What this task involves
According to the text about the upgrade to XI 3.1, from how many servers was XI Release 2 uninstalled on day one?
BEGIN Text
Next, I faced a key decision: should I load all 20,000+ users in test and migrate them from test to production during the four-day downtime, or should I migrate the user groups shell from test to production during the four-day downtime and then load the 20,000+ users directly to production? I chose the latter because I trust my loading process more than the migration process. This method might take a little more of the valuable down time, but I have better control over my loading process, and it is easier for me to troubleshoot any potential errors.
It was a good thing that I set up the user groups and object permissions first in the test environment. The CMC (Central Management Console) is not meant to be used for a large number of users, and in our case, not for 20,000+ users. The new CMC is built in Java so it is rather slow. It might be an oversight or something because every time you set up the object permission for a particular user group and click "OK" to save it, the whole screen is refreshed. It does not provide a place-holder to go back to the item that you were working on. Instead, you are back to the top of the page. If you have a lot of user groups to work with, like we do, you need to pay attention to where you are. I hope SAP's Product Development will change this behavior in the next release (i.e. XI 4.0).
Ensuring Key Operational Reports Available
With the limited amount of time to prepare, we were somewhat ready for the upgrade. Since operation uses our reports on a daily basis for key operational decisions, they cannot afford any down time. In retail, operation is king so naturally we made a workaround for them. I migrated all the report and universe content from production (XI R2) to test (XI 3.1), and then I changed the universe connections to point to production data. All the senior executives at Home Office (the name we used for our corporate headquarters) and in the field had user accounts set up in test so that they could continue to run the reports without interruption.
Migration Day 1 - Shutting Down Production and Installing SoftwareFinally, it's show time! We were pumped up and ready to "slay the dragon"! On December 29, 2009, day one of our upgrade implementation, I shut down production, uninstalled XI Release 2 from all eight servers, and then began installing XI 3.1. The installation and configuration (e.g. clustering) went smoothly without problem.
Migration Day 2 - Migrating Reports, Universes, and User Groups
On day two, I migrated all the reports, universes, and user groups from test to production. Again, it went well with no errors. Now, it was time to perform the big task. I took all the users in CSV format and loaded them one group at a time into the new Enterprise XI 3.1 system by using the Import Wizard. Together with the Account Manager tool and the prefsCopyUtil.jar file, setting up and configuring all 20,000+ users became relatively easy, even though it was very tedious.
END Text
BEGIN Available data
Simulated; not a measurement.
{"formula": "Sr4Bi2O", "space_group": "I4mm", "property": "quasiparticle band gap", "method": {"name": "G₀W₀ from r²SCAN, without phonons or spin–orbit coupling, but for the values that name the coupling", "program": "dft", "known_error": "In our tests on nine simple compounds of Tl, Pb or Bi, G₀W₀ from r²SCAN was 0.3 eV too wide on average with spin–orbit coupling."}, "notes": ["For the gap with spin–orbit coupling, each band edge is moved as the coupling moves it in r²SCAN.", "The DFT code gives the quasiparticle levels, and our own scripts extrapolate them in plane waves and k-points and interpolate them onto a denser mesh of k-points.", "Coordinates of k are in the reciprocal axes of the conventional cell."], "values": {"band_gap_eV": 1.91, "gap_type": "indirect", "valence_top_at": "Γ", "conduction_bottom_at": "zone-boundary point k = (0, 0, 1)", "least_direct_gap_eV": 2.03, "least_direct_gap_at": "near k = (0, 0, 0.44)", "numerical_error_eV": 0.06, "quasiparticle_weight_at_valence_top": 0.78, "quasiparticle_weight_at_conduction_bottom": 0.78, "gap_between_the_same_states_in_r²SCAN_eV": 1.26, "gap_between_the_same_states_with_bare_exchange_eV": 6.0, "band_gap_with_spin_orbit_eV": 1.41, "least_direct_gap_with_spin_orbit_eV": 1.52}, "structure": {"cell": {"a": 4.995, "c": 17.521}, "sites": [["Sr", "2a", 0, 0, 0], ["Sr", "2a", 0, 0, 0.3353], ["Sr", "4b", 0, 0.5, 0.1631], ["Bi", "2a", 0, 0, 0.5253], ["Bi", "2a", 0, 0, 0.8028], ["O", "2a", 0, 0, 0.1549]], "relaxed_in": "r²SCAN+rVV10", "starting_structure": "a calculated one from the Materials Project"}, "ground_state": {"method": "r²SCAN+rVV10", "program": "dft", "energy_above_hull_meV_per_atom": 0, "band_gap_eV": 1.23, "band_gap_with_spin_orbit_eV": 0.73, "magnetic_order": "none"}, "notes_on_the_results": {"notes": ["G₀W₀ starts from r²SCAN without rVV10, whose gap on this structure is 1.26 eV.", "On 72 k-points, with the screening and the empty bands cut off at 100 eV, G₀W₀'s gap is an unconverged 1.75 eV. Extrapolating the mesh, from 32 and 72 points, changes that by +0.01 eV. Extrapolating the basis, by runs with harder PAW files and cutoffs of up to 260 eV on a coarser mesh, and by a remainder that is fitted to higher cutoffs in small cells, changes it by +0.15 eV. The numerical error is about ±0.06 eV, mostly from the basis."]}, "run_times": {"this_property": ["G₀W₀@r²SCAN quasiparticle energies with their ground state (7 atoms, 32 k-points, 534 bands, 100 eV screening cutoff): 38 s on 4 vCPUs (AMD EPYC).", "G₀W₀@r²SCAN quasiparticle energies with their ground state (7 atoms, 72 k-points, 534 bands, 100 eV screening cutoff): 33 s on 16 vCPUs (AMD EPYC).", "G₀W₀@r²SCAN quasiparticle energies with their ground state, 3 runs (7 atoms, 2×2×2 k-mesh): from 13 s (534 bands, 100 eV screening cutoff) to 41 s (1,098 bands, 165 eV screening cutoff) on 4 vCPUs (AMD EPYC), summing to 76 s.", "G₀W₀@r²SCAN quasiparticle energies with their ground state (7 atoms, 2×2×2 k-mesh, 2,127 bands, 260 eV screening cutoff): 32 s on 16 vCPUs (AMD EPYC).", "r²SCAN+rVV10 single point with band energies (7 atoms, 75 k-points, bands at 15 k-points): 16 s on 4 vCPUs (Intel Xeon Platinum 8175M).", "r²SCAN single point, 2 runs (7 atoms): 8 s (75 k-points) and 10 s (243 k-points) on 4 vCPUs.", "r²SCAN single point with band energies, 4 runs (7 atoms, 75 k-points): from 7 s (bands at 4 k-points) to 18 s (bands at 50 k-points) on 4 vCPUs, summing to 46 s.", "r²SCAN+SOC single point with band energies (7 atoms, 75 k-points, with a search for the band edges over many further k-points): 16 s on 16 vCPUs (Intel Xeon).", "Together these used 35 vCPU-minutes."]}}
END Available data
Completed exercise
Eight servers.